Media reports now say the UK could be fined millions of euros if it tries to negotiate trade agreements with other countries before leaving the EU. 

Reacting to the revelations, UK MP Barry Gardiner, Labour's shadow Secretary of State for international trade, Europe, energy and climate change, laid the blame for such a scenario at the feet of the UK government.

He said, "It is precisely this mixture of arrogance and incompetence by Liam Fox that will cause major problems for the UK in our Brexit relations with Europe."

Fox, who supported the Leave campaign, is one of three senior Tory MPs tasked with overseeing Britain's Brexit negotiations with Brussels.

Gardiner said, "Fox seems to think he can just ignore the rules and that the EU will neither notice nor seek to retaliate in any way.

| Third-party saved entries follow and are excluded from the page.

Hf4ZnCa2SnO12 in Immm, orthorhombic
functional: SevenNet-l3i5 (machine-learned potential)
remark: doubtful: the cell and its end members may not have kept one structure
formation energy referenced to the Im-3 phases of SnZn3Hf4O12 and SnCa3Hf4O12: -2.822 meV per atom

theta-TaN in P-6m2, hexagonal
functional: PBE
average volume per atom: 10.9 Å^3/atom
measured: volume 10.78 Å³/atom (diffraction)

HfWN2 in P-6m2, O substituting for N, 1 in 18
functional: PBEsol
lattice constant a: 2.956 angstrom
lattice parameter c: 5.629 angstrom
mean dopant-site bond length (CN = 6): 2.286 angstrom
relative change in mean atomic volume: 0.295 %

Zn3SSe2(100) surface in Cmc2_1, orthorhombic, 5.9 Å thick layer
functional: revPBE
calculated minimum direct band gap: 3.013 eV

sulvanite-type TaCu3S4, point defect Cl(S), 12.5% Cl doping
functional: HSE06
remark: doubtful: a missing or small moment may come from starting with too little spin, or none
calculated largest eigenvalue gap in the neighborhood of the Fermi level: 2.133 eV
calculated electronic gap between occupied and empty levels: 0.000 eV
net magnetic moment of the simulation cell (spin only): 0.000 μB
highest spin magnetic moment among all atomic sites: 0.000 μB
measured: undoped TaCu3S4 (P-43m): band gap 2.83 eV (powder, optical spectroscopy)

PbSn2Si2Ge5 in C2, monoclinic
functional: PBEsol
average volume per atom: 25.8 Å^3/atom

NiCoSi4 in P4/mmm, tetragonal
functional: LDA
electronic density of states near the Fermi level (within about 0.4 eV): 0.186 states/eV per atom

zinc-blende AlP, point defect P(Al)^{×}, 54-atom simulation cell, P-rich chemical potentials
functional: PBE
energy of formation: 1.73 eV

tetradymite-type Sb2SeTe2
functional: r2SCAN+D4
average volume per atom: 31.1 Å^3/atom
measured: volume 30.32 Å³/atom (302 K, diffraction)

PtSc2Li(110) surface in Fm-3m, cubic, 6.9 Å thick layer
functional: PBEsol
electron work function: 3.53 eV

SnGeSb4Te8 in C2/m, monoclinic, nanosheet, thickness of 2 layers
functional: rev-vdW-DF2
conduction band minimum below the vacuum level: 4.45 eV

In2YN3 in P-3m1, trigonal, point defect V(N)^{×} (next to 3 In and 3 Y), 24-atom supercell, elemental reference states
functional: PBEsol
energy of formation: 2.83 eV

ordered Sn0.375Si0.125Ge0.5 in P-43m, cubic
functional: PBEsol
average volume per atom: 26.5 Å^3/atom

rutile-type SiO2(001) surface, 5.4 Å thick layer
functional: PBE
remark: doubtful: it includes the strain energy of another functional's geometry
surface energy γ: 0.58 J/m2
measured: SiO2 (amorphous): mean surface energy 0.26 J/m² (siloxane (Si-O-Si) surface)

CdSb4(001) surface in P2_1/c, monoclinic, 9.1 Å thick layer
functional: PET-OMat-S (machine-learned potential)
surface energy γ: 0.29 J/m2

ordered Ge0.5Si0.5O2 in P2_1, monoclinic
functional: PBEsol
lattice constant a: 4.975 angstrom
b-axis length: 5.012 angstrom
lattice parameter c: 7.020 angstrom

NbSSe, nanosheet
functional: r2SCAN+rVV10
electronic density of states near the Fermi level (within about 0.4 eV): 0.694 states/eV per atom

Ruddlesden-Popper MnSr2O4, point defect Cu(i)^{×}, 28-atom supercell, elemental reference states
functional: PBE
energy of formation: 3.54 eV

HfZr3 in P63/mmc
functional: PBEsol
average volume per atom: 22.2 Å^3/atom

Sb3In2GaSe6Te3, nanosheet
functional: LDA
remark: doubtful: it includes the strain energy of another functional's geometry
E_form: -0.26 eV/atom

α-PbF2(010) surface in Pnma, orthorhombic, 5.8 Å thick layer
functional: PBEsol
VBM depth below vacuum: 6.14 eV

Co3Pt in Pm-3m
functional: r2SCAN
electronic density of states near the Fermi level (within about 0.2 eV): 0.740 states/eV per atom
Fermi-surface average of v_F: 4.000 10⁵ m/s
near-E_F spin polarization: -71.83 %
highest spin magnetic moment among all atomic sites: 2.026 μB

TiZrSe2S2 in P3m1, trigonal
functional: PBE+D3(BJ)
lattice constant a: 3.557 angstrom
lattice parameter c: 23.13 angstrom

As2Se3 in C2/m, monoclinic, point defect S(Se) (site 1 of 3), 1/18 substitution
functional: PBE+D3(BJ)
lattice constant a: 13.21 angstrom
b-axis length: 3.730 angstrom
lattice parameter c: 9.276 angstrom
mean dopant-site bond length (CN = 3): 2.507 angstrom
relative change in mean atomic volume: -0.625 %

CrMnP2S6 in C2
functional: rev-vdW-DF2
E_form: -0.47 eV/atom

NiCoGeSi, (001) slab, roughly 9 angstroms thick, using the ordered phase's crystallographic axes, outermost cobalt atoms replaced by iridium
functional: PBEsol
average distance from each atom to its closest neighbor: 2.328 angstrom
distance between the outermost atomic planes: 9.177 angstrom
shortest interatomic distance between a substituted site and the remainder of the film: 2.380 angstrom

Zn2MgTe3 in Imm2, orthorhombic, point defect V(Te)^{×} (next to 2 Mg and 2 Zn), 30-atom supercell, elemental reference states
functional: PBEsol
energy of formation: 3.00 eV

Sc2InN3 in P-3m1, (10-10) surface, 14.0 Å film
functional: rev-vdW-DF2
remark: doubtful: it includes the strain energy of another functional's geometry
surface energy γ: 3.05 J/m2

Sn3Ge2C3 in Cmm2, orthorhombic
functional: PET-MAD-S 1.6 (machine-learned potential)
remark: doubtful: the cell and its end members may not have kept one structure
formation energy referenced to the P-43m phases of Sn3C5 and Sn3Ge5: 62.99 meV per atom

ordered Mg0.8Zn0.2O(001) surface in Immm, orthorhombic, 22.6 Å thick layer
functional: PBE
VBM depth below vacuum: 4.63 eV

AlGaInP3(010) surface in Imm2, orthorhombic, 7.9 Å thick layer
functional: PBEsol
VBM depth below vacuum: 5.39 eV

NiCu2Al3 in P-3m1
functional: PBEsol
stiffness matrix element C33: 291.0 GPa
stiffness matrix element C44: 53.11 GPa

Fox has a record of acting as if the rules do not apply to him.

"The Prime Minister must realise that if she wants to protect the UK's interest and secure a new relationship with Europe that protects access to the single market and controls immigration, then she must stop cavalier ministers like Fox from alienating the very people on whom our future relationship with Europe depends."

It has also emerged that the Scottish National party is reportedly seeking assurances from EU member states that an independent Scotland could remain in the single market after Brexit.

Senior SNP figures now also believe a second referendum on independence could be held by autumn 2018, before the UK leaves the EU.

The Scottish government believes the guarantee about the single market would ensure greater support for independence in a second referendum, and are working to persuade member states to let them be treated as a continuing member of the EU.

Meanwhile, European embassies in Britain have logged dozens of incidents of suspected hate crime and abuse against their citizens since the vote to leave the EU, according to new figures.

The vast majority of xenophobic incidents involved citizens from eastern European countries, with more attacks against Poles than all the other nationalities put together, the survey of EU embassies in London revealed. 

The Polish consular service in London, Manchester and Edinburgh has logged 31 incidents of reported hate crime since 23 June, including eight attacks in the past three weeks.